- [WHAT IS NEEDED]: Of all the entries below, only the lines from the one with "Within PBEsol, Ba2BiO6Sc" up to and including the one with "Al3As2P (space group" are to be duplicated exactly.

------------------------------------------------

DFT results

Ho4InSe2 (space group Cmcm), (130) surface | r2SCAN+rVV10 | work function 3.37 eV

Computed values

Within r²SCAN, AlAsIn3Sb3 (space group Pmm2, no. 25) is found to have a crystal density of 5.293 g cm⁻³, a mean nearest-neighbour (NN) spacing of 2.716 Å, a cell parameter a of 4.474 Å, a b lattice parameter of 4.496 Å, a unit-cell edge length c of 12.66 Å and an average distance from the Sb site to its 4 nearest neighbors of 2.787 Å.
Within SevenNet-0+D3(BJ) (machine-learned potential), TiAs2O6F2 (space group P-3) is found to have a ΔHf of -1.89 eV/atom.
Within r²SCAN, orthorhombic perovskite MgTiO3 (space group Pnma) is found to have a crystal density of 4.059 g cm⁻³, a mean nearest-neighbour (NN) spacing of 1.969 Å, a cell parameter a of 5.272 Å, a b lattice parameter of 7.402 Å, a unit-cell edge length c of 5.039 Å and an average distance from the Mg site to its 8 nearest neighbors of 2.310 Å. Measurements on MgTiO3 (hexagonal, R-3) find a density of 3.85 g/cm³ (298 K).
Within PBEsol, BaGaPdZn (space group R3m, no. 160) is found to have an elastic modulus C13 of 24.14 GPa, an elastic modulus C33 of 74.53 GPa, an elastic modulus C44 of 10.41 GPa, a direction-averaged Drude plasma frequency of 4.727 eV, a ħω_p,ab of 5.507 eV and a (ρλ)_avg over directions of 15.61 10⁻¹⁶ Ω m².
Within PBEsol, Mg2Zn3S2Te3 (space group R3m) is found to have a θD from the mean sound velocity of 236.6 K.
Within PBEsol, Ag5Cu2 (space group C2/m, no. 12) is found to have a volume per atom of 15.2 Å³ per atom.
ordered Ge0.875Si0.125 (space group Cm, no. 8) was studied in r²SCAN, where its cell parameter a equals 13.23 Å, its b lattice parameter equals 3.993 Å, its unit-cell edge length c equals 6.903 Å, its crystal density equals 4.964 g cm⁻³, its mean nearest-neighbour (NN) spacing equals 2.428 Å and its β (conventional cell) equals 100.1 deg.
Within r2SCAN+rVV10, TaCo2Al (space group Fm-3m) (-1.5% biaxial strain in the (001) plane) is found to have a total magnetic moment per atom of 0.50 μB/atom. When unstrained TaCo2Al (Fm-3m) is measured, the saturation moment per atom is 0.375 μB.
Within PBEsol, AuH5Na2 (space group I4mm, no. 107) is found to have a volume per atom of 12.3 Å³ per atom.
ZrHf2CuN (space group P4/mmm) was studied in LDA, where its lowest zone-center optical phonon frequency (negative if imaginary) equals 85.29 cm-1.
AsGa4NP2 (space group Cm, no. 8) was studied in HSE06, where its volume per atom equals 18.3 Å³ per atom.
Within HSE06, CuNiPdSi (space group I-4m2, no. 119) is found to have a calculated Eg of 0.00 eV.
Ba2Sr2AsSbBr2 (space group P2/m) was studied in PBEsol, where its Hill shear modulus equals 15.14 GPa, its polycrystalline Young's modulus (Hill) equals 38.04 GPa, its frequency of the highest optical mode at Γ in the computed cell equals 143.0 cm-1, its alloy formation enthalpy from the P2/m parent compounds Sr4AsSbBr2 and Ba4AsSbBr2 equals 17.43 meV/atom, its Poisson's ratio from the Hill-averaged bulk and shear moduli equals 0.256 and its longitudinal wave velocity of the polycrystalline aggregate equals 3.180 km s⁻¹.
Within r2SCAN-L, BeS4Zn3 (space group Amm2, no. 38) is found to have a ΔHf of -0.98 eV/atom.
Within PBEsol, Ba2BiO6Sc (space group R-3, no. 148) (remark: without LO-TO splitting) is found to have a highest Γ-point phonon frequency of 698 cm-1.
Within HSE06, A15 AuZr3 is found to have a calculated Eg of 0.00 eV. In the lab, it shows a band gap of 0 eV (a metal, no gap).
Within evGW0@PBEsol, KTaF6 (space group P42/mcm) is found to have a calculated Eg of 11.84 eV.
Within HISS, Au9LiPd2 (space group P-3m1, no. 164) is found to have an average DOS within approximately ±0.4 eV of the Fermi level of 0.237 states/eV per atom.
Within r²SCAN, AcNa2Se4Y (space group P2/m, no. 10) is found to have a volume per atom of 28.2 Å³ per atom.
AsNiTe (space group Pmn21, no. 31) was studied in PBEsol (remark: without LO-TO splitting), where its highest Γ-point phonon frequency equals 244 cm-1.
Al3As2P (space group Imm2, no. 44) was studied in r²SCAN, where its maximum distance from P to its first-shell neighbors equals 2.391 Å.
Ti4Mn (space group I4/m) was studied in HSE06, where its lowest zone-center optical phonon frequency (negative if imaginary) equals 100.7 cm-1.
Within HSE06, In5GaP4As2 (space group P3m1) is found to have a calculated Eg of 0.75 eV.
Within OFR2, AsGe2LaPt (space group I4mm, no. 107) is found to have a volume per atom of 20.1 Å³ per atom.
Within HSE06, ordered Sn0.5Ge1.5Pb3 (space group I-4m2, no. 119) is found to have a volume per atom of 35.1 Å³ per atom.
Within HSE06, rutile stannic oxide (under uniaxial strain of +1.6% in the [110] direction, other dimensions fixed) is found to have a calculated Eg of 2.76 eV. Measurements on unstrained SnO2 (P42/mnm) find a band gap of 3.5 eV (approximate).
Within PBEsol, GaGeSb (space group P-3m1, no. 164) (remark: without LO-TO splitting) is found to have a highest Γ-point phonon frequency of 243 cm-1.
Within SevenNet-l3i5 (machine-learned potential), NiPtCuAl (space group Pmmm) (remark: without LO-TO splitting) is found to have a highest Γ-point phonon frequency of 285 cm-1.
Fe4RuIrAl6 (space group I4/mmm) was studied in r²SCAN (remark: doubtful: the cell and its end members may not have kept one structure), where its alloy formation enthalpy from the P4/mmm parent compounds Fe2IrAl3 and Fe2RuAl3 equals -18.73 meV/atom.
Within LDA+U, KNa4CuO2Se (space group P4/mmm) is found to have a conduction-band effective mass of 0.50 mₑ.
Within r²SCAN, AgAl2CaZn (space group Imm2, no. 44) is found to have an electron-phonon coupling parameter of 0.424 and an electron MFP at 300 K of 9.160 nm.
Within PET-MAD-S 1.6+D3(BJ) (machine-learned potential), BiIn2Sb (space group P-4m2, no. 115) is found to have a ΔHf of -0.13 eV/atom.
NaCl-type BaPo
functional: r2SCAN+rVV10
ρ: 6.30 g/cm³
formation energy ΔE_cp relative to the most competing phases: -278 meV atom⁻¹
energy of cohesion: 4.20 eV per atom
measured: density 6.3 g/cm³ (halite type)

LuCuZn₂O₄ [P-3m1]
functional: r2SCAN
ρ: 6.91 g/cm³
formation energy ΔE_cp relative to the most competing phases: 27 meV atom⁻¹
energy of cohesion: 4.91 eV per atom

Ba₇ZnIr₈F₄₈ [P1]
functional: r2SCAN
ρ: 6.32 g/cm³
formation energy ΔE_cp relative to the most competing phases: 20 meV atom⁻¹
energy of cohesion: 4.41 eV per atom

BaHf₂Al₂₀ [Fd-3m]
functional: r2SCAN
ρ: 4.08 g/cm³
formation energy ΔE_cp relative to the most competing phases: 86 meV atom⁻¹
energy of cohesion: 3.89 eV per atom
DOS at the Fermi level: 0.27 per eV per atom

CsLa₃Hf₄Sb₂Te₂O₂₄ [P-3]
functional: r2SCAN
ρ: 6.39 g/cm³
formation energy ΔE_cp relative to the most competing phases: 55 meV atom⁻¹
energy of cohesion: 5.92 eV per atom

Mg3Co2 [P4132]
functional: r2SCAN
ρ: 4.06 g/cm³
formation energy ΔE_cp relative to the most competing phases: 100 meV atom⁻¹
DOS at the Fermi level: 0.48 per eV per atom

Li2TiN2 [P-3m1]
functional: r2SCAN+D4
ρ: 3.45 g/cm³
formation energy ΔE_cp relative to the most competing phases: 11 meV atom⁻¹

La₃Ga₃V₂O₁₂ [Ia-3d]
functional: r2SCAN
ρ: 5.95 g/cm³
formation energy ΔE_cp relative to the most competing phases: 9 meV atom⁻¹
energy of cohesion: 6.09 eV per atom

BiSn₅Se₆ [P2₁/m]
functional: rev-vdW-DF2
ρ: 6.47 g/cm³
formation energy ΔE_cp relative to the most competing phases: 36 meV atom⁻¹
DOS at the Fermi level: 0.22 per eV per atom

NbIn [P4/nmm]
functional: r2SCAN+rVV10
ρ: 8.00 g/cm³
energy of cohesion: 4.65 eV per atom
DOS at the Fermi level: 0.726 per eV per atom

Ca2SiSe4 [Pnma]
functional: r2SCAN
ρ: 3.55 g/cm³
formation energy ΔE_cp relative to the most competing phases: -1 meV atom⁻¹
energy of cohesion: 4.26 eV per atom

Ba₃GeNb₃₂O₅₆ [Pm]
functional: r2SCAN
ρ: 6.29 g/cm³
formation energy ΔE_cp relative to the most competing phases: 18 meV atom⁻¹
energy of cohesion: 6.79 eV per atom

------------------------------------------------

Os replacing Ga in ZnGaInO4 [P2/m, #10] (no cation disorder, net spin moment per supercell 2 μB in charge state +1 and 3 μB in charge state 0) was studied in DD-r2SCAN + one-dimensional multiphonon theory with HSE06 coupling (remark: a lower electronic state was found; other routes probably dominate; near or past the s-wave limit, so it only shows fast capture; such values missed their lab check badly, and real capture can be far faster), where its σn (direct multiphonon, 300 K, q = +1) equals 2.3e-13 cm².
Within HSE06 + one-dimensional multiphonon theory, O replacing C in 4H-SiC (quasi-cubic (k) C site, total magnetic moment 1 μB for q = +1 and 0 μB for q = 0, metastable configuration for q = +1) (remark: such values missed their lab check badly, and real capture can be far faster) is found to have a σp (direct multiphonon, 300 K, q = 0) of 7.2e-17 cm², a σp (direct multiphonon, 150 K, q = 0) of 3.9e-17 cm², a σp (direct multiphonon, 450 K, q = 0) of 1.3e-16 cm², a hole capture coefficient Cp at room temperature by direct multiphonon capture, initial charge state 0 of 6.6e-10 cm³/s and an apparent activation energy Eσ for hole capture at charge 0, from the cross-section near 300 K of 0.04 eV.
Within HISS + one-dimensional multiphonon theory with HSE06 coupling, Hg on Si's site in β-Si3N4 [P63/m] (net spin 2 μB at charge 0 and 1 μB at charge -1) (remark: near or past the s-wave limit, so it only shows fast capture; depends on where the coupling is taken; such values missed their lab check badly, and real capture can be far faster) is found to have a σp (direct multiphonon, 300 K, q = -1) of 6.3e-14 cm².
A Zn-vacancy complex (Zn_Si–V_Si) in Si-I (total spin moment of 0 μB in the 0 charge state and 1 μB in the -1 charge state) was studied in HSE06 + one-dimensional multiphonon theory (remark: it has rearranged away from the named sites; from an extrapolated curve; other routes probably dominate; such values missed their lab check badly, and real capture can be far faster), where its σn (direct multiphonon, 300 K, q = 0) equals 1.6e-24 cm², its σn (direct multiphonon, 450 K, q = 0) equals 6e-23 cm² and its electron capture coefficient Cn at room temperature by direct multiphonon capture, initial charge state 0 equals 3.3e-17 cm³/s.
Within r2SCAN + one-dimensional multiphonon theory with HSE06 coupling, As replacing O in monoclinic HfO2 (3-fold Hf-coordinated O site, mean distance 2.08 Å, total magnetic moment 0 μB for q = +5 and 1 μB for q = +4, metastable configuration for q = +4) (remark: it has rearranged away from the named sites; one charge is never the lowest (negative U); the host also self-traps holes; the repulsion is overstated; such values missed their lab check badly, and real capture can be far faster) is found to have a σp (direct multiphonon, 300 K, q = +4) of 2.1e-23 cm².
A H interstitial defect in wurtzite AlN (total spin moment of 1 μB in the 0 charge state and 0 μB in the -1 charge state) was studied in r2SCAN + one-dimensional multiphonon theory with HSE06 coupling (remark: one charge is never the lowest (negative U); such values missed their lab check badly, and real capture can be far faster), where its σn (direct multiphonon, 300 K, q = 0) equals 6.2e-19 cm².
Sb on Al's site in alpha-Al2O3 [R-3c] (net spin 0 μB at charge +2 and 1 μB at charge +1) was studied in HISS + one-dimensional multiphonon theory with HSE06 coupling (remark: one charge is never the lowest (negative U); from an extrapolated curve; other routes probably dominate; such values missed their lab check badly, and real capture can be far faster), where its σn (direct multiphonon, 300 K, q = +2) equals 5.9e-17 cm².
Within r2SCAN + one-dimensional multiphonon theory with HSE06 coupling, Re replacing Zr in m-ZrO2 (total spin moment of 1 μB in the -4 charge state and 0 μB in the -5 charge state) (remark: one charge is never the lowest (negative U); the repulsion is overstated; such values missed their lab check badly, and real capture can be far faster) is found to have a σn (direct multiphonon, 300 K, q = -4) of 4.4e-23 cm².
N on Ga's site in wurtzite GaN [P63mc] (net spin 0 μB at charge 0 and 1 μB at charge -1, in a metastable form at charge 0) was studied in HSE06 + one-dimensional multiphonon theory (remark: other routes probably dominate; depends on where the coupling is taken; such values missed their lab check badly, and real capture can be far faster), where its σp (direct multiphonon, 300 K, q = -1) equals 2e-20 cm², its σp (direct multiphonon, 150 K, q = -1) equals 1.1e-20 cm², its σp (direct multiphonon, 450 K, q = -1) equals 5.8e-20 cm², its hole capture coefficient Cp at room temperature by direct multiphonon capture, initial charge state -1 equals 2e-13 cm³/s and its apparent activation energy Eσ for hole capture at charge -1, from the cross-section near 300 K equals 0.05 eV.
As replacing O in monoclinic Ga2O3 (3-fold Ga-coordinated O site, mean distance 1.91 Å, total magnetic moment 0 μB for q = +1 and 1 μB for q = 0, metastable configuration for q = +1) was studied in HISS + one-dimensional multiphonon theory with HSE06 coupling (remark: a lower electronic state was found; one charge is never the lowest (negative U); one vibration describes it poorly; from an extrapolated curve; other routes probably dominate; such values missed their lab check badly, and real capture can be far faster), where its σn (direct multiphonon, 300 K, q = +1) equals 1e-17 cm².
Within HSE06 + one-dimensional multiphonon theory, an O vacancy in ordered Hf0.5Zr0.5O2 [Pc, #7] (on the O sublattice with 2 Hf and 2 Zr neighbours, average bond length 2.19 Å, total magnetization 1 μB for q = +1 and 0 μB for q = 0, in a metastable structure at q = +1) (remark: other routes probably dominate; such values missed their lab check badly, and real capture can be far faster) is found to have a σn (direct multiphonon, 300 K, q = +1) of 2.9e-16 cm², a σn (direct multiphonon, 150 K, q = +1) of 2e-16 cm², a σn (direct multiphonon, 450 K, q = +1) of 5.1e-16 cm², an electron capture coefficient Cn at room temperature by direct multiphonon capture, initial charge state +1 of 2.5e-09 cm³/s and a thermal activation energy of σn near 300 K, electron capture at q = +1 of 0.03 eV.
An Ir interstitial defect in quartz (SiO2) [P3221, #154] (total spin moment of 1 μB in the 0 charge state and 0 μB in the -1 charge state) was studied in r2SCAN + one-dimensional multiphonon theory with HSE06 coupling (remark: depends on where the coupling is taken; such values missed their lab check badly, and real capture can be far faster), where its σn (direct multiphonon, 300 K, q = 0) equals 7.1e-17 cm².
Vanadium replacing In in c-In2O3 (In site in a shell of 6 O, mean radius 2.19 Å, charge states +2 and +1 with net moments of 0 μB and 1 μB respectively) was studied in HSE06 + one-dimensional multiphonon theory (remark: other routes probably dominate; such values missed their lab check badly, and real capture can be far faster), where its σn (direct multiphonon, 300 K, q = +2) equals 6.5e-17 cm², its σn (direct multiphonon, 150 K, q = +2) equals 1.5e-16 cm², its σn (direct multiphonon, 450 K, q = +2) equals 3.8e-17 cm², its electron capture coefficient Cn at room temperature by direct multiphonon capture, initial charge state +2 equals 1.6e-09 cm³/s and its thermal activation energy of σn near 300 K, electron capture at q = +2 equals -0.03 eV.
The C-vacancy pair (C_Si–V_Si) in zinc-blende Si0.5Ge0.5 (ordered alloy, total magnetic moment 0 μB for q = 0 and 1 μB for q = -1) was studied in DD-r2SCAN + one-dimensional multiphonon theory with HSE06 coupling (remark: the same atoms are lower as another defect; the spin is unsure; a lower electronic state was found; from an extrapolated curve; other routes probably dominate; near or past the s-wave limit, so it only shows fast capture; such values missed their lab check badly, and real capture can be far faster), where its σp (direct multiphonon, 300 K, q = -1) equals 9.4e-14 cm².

------------------------------------------------

- [COMPLETED TASK]:
Within PBEsol, Ba2BiO6Sc (space group R-3, no. 148) (remark: without LO-TO splitting) is found to have a highest Γ-point phonon frequency of 698 cm-1.
Within HSE06, A15 AuZr3 is found to have a calculated Eg of 0.00 eV. In the lab, it shows a band gap of 0 eV (a metal, no gap).
Within evGW0@PBEsol, KTaF6 (space group P42/mcm) is found to have a calculated Eg of 11.84 eV.
Within HISS, Au9LiPd2 (space group P-3m1, no. 164) is found to have an average DOS within approximately ±0.4 eV of the Fermi level of 0.237 states/eV per atom.
Within r²SCAN, AcNa2Se4Y (space group P2/m, no. 10) is found to have a volume per atom of 28.2 Å³ per atom.
AsNiTe (space group Pmn21, no. 31) was studied in PBEsol (remark: without LO-TO splitting), where its highest Γ-point phonon frequency equals 244 cm-1.
Al3As2P (space group Imm2, no. 44) was studied in r²SCAN, where its maximum distance from P to its first-shell neighbors equals 2.391 Å.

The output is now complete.